The UK government narrowly avoided defeat after members of the Inter-Parliamentary Alliance on China (IPAC) led a cross-party group of MPs in backing a ‘genocide amendment’ to the Trade Bill. The amendment would have led to the UK becoming the first country in the world to allow genocide cases to be considered in domestic courts.
The amendment received support from all opposition parties in the House of Commons, with prominent IPAC MPs Sir Iain Duncan-Smith, Nusrat Ghani and Bob Seely leading a group of dozens of Conservative MPs in rebelling against the government. The amendment was narrowly defeated by 319 to 308 votes.
The group of 40 IPAC MPs were pivotal in garnering support in the Commons, with all major parties represented in the Alliance. IPAC member and crossbench peer Lord David Alton has announced his intention to submit a re-drafted amendment for consideration in the House of Lords.
The amendment was designed to enable UK courts to make an advisory preliminary genocide judgement for governments to consider when signing trade deals with states accused of committing genocide. The amendment was the brainchild of IPAC Coordinator Luke de Pulford who has run the campaign in the House of Lords and House of Commons.
Luke de Pulford, IPAC coordinator commented:
“The Inter-Parliamentary Alliance on China will continue working to give Uyghurs their day in court. The size of today’s rebellion shows that there is growing support for this issue from across the House. Members from all parties agree with us that the current system of genocide determination is broke and needs urgent fixing.
We now have another bite of the cherry in the Lords with an amendment which takes some of the government’s arguments into account.”
Sir Iain Duncan-Smith MP, former Conservative Party leader and IPAC co-chair commented:
“Today’s rebellion shows that the government can no longer ignore calls to bring genocide cases before UK courts. We will continue to work on this amendment, taking into account the points made by Members in the House today, and I hope the House of Lords will now ensure an improved amendment returns to the House of Commons.
The wilful ignorance of alleged genocide and grave human rights abuses in China and elsewhere must stop, we will not sell out our values for trade deals with genocidal states.”

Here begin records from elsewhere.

LDA run on caesium peroxide (Cmce) finished: mean atomic volume = 24.1 A^3/atom; vs lab value: CsO (Immm): volume 26.11 Å³/atom (diffraction)
HSE06 run on Hf2RuN (Immm) finished: mean atomic volume = 15.7 A^3/atom
LDA+U run on CrMo2S2Se4 (P3m1) (remark: not the ground state; doubtful) finished: mean atomic volume = 18.7 A^3/atom
r2SCAN run on RbLaSTe (R3m) finished: mean atomic volume = 35.7 A^3/atom
LDA run on scandium(III) nitride (P-6m2) finished: mean atomic volume = 11.1 A^3/atom; vs lab value: ScN (Fm-3m): volume 10.94 Å³/atom (diffraction)
PET-OMat-S+D3(BJ) (machine-learned potential) run on BrCl5Cs2Pb (I4mm) finished: mean atomic volume = 33.2 A^3/atom
PET-OMat-S (machine-learned potential) run on Sc4In3N7 (R3m) finished: mean atomic volume = 12.2 A^3/atom
HSEsol run on AlIn2Pd9 (Immm), +0.8% (001) biaxial strain finished: mean atomic volume = 15.1 A^3/atom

Formula; Symmetry; System; Method; Remark; Result; observed
Zr₃Sn; #63; -; PBEsol; -; V/N 21.5 Å^3/atom; Zr3Sn (Pm-3n): volume 22.31 Å³/atom (diffraction)
YbPt2B; P6222; (11-20) surface, 8.9 Å film; HISS; -; computed VBM–CBM gap 0.00 eV; -
silicon ditelluride; #14; -; r2SCAN+D3(BJ); -; computed VBM–CBM gap 1.01 eV; -
MgLaCu₂; -; slab cut parallel to the (101̄0) plane, thickness ≈ 8 Å, Ag substituted for the outermost Cu; r2SCAN; -; E_vac − EF 3.23 eV; -
(112̄0) Ta₃TiC₄ surface; #166; 4.7 Å thick film; r2SCAN+SOC; doubtful: it includes the strain energy of another functional's geometry; surface energy per unit area 3.76 J m⁻²; -
(100) Ti₄CoCu₃ surface; #107; 8.6 Å thick film; HSE06; -; DOS within ~0.2 eV of EF 0.533 states/eV per atom; -
(111) L12 CrPt₃ surface; -; 8.9 Å thick film; AM05; doubtful: it includes the strain energy of another functional's geometry; surface energy per unit area 2.25 J m⁻²; -
Bi3SbSe6; P21/m; (010) surface, 8.2 Å film; N12; -; IP 4.93 eV; -
Ga₄TeSeS₂; #6; free-standing 2D crystal, layer count 1; mTASK; doubtful; IP 5.39 eV; -
Mg₅ZnS₅Se; #146; -; HSE06; -; formation energy per atom -1.42 eV per atom; -
MnWN2; P63/mmc; Mo substituting for W, 1 in 8; MACE-MPA-0 (machine-learned potential); -; substitution energy -0.26 eV; -
Cu₂SO₅; #12; -; r2SCAN+D3(BJ)-ATM; -; largest atomic spin magnetic moment 0.703 μB; ordered moment 0.86 μB (monoclinic dolerophanite, for Cu, 1.5 K, neutron powder diffraction)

Task: estimate the r²SCAN result for the (0001) surface plane of C3 Co1 N3 Sr3 (P6_3/m) (C3 Co1 N3 Sr3-terminated, with C3 Co1 N3 Sr3 beneath, from the bulk band edges).
Answer: IP 2.7 eV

Lord David Alton, IPAC member and co-sponsor of the amendment in the Lords commented:
“The fight does not end here. We will continue to do all we can to ensure that Uyghurs and other victims of alleged genocide have a route to justice through UK courts. The Inter-Parliamentary Alliance on China and other groups will continue to work across party lines to propose a refinement to the amendment which will meet the perfectly reasonable argument that, once the Court has reached a determination of Genocide, Parliament should then be able to vote on the revocation of a trade deal with the country concerned.”
Baroness Helena Kennedy, IPAC co-chair and Labour peer commented:
“The struggle for justice for Uyghurs and other persecuted groups continues. I know that colleagues across all parties will not accept the loopholes in our existing systems which allow perpetrators of genocide to escape with impunity. The work to bring an improved amendment to the House of Lords begins immediately.”
Layla Moran MP, Liberal Democrats Foreign Affairs Spokesperson and IPAC member commented:
“Today the Government turned down a crucial opportunity to say ‘never again’ and put ending genocide and protecting human rights at the heart of the UK’s trade policy, despite clear cross-party support.
“The Government has chosen to turn a blind eye and to not put human rights first. But this isn’t over – we will support a new amendment when the Bill goes back to the Lords.”